April Forum: Canadian Nickel in the United States

— Palestine Solidarity Sudbury,
No Nickel For Genocide Working Group —

Thursday, April 10 — 6:00 pm
South End Library, 1991 Regent Street
Join in person or by Zoom
For information: NoNickelForGenocide@gmail.com

The No Nickel For Genocide Working Group has established that Sudbury is synonymous with nickel and nickel is synonymous with war; that the two world wars could not have been fought in the way they were if it was not for the discovery of nickel in Sudbury, the development of the metallurgy to separate nickel from copper, and the development of a market in the armour-cladding of the dreadnoughts which were the penultimate weapon of World War I. We also showed how war and war preparations distorted the economic, politics and social life of Sudbury and despoiled the environment.

We have also shown that, although the way nickel is used in modern armaments has changed, today nickel is used in the manufacture of a myriad number of parts for every modern weapon system, and that nickel is still an essential war materiel.

Today, nickel necessary for jet engines, landing gear and electronics of military aircraft such as the F-15, F-16 and F-35 and an important part of the casings of the MX-80 series of bombs, to name only two weapons systems employed by the U.S. and Israel.

In February we looked at the global nickel industry and showed how it has changed from one in which Canada was the dominant player to one where Canada only supplies five per cent of world nickel. Instead, nickel mining has shifted to South East Asia, to Indonesia, the Philippines and New Caledonia, and nickel refining has shifted to China where a large portion of its production goes to the manufacture of nickel-containing batteries for electric vehicles.
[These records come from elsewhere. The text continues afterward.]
Estimates from a network trained on simulations for real and hypothetical materials (not calculations):

[ML-r2SCAN+rVV10] V(110) on Ti-ended TiB2(0001) (aluminium diboride structure) (remark: this method failed a lab check): Young's contact angle = 44 degrees
[ML-r2SCAN+rVV10] zirconium monosilicide (111) (FeB structure) covered by indium(101) (remark: this method failed a lab check): Young's contact angle = 0 degrees
[ML-r2SCAN+rVV10] Na(110) on SrO(110) (rock salt structure) (remark: this method failed a lab check): Young's contact angle = 0 degrees
[ML-r2SCAN+rVV10] potassium bromide (001) (rock salt structure) covered by thallium(0001) (remark: this method failed a lab check): Young's contact angle = 116 degrees
[ML-r2SCAN+rVV10] yttrium orthovanadate (110) (zircon structure) covered by sodium(110) (remark: this method failed a lab check): Young's contact angle = 8 degrees
[ML-r2SCAN+rVV10] Nb-terminated niobium diboride (0001) (aluminium diboride structure) covered by nickel(111) (remark: this method failed a lab check): Young's contact angle = 1 degrees
[ML-r2SCAN+rVV10] titanium monoboride (210) (FeB structure) covered by ruthenium(0001) (remark: this method failed a lab check): Young's contact angle = 54 degrees
[ML-r2SCAN+rVV10] lanthanum scandate (010) (orthorhombic perovskite structure) covered by lead(111) (remark: this method failed a lab check): Young's contact angle = 4 degrees
[ML-r2SCAN+rVV10] Ga-terminated Ti2GaC(0001) (211 MAX structure) covered by chromium(110) (remark: this method failed a lab check): Young's contact angle = 82 degrees
[ML-r2SCAN+rVV10] gallium oxide (0001) (corundum structure) covered by titanium aluminide (101) (remark: this method failed a lab check): Young's contact angle = 90 degrees
[ML-r2SCAN+rVV10] dimolybdenum boride (101) (CuAl2 structure) covered by indium(101) (remark: this method failed a lab check): Young's contact angle = 0 degrees
[ML-r2SCAN+rVV10] B-terminated rhenium diboride (0001) (rhenium diboride structure) covered by cobalt(0001) (remark: this method failed a lab check): Young's contact angle = 65 degrees
[ML-r2SCAN+rVV10] yttrium disilicate (111) (thortveitite structure) covered by chromium(110) (remark: this method failed a lab check): Young's contact angle = 120 degrees
[ML-r2SCAN+rVV10] diniobium carbide (01−12) (anti-CdI2 structure) covered by ruthenium(0001) (remark: this method failed a lab check): Young's contact angle = 72 degrees
[ML-r2SCAN+rVV10] ruthenium dioxide (101) (rutile structure) covered by nickel(001) (remark: this method failed a lab check): Young's contact angle = 87 degrees
[ML-r2SCAN+rVV10] Rh(111) on HfN(001) (rock salt structure) (remark: this method failed a lab check): Young's contact angle = 47 degrees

Next, we examined the Canadian nickel industry and found that it is dominated by two of the five Western global diversified mining monopolies, Vale and Glencore. Nickel production is exported: Glencore’s matte to Norway; Vale’s carbonyl pellets, briquettes and powder from Sudbury to the U.S. lower great lakes states which are the U.S. manufacturing heartland and where many of the U.S. weapons systems are manufactured; and nickel refined by hydrometallurgical processes in Long Harbour, Newfoundland is shipped to markets in Europe and Asia.

In April, we will examine how Canadian nickel is processed in the U.S. into stainless steel, nickel alloys and nickel shapes (rods, bars, sheets, plates, pipes, etc.) as the next step in the manufacture of U.S. weapons of war. The Canadian consul-general in New York recently said on U.S. TV that sixty per cent of the nickel consumed by the U.S. Department of Defence originates in Sudbury and Canada.

We shall also discuss developments in Trump’s tariff war against Canada and the role that Canadian nickel plays.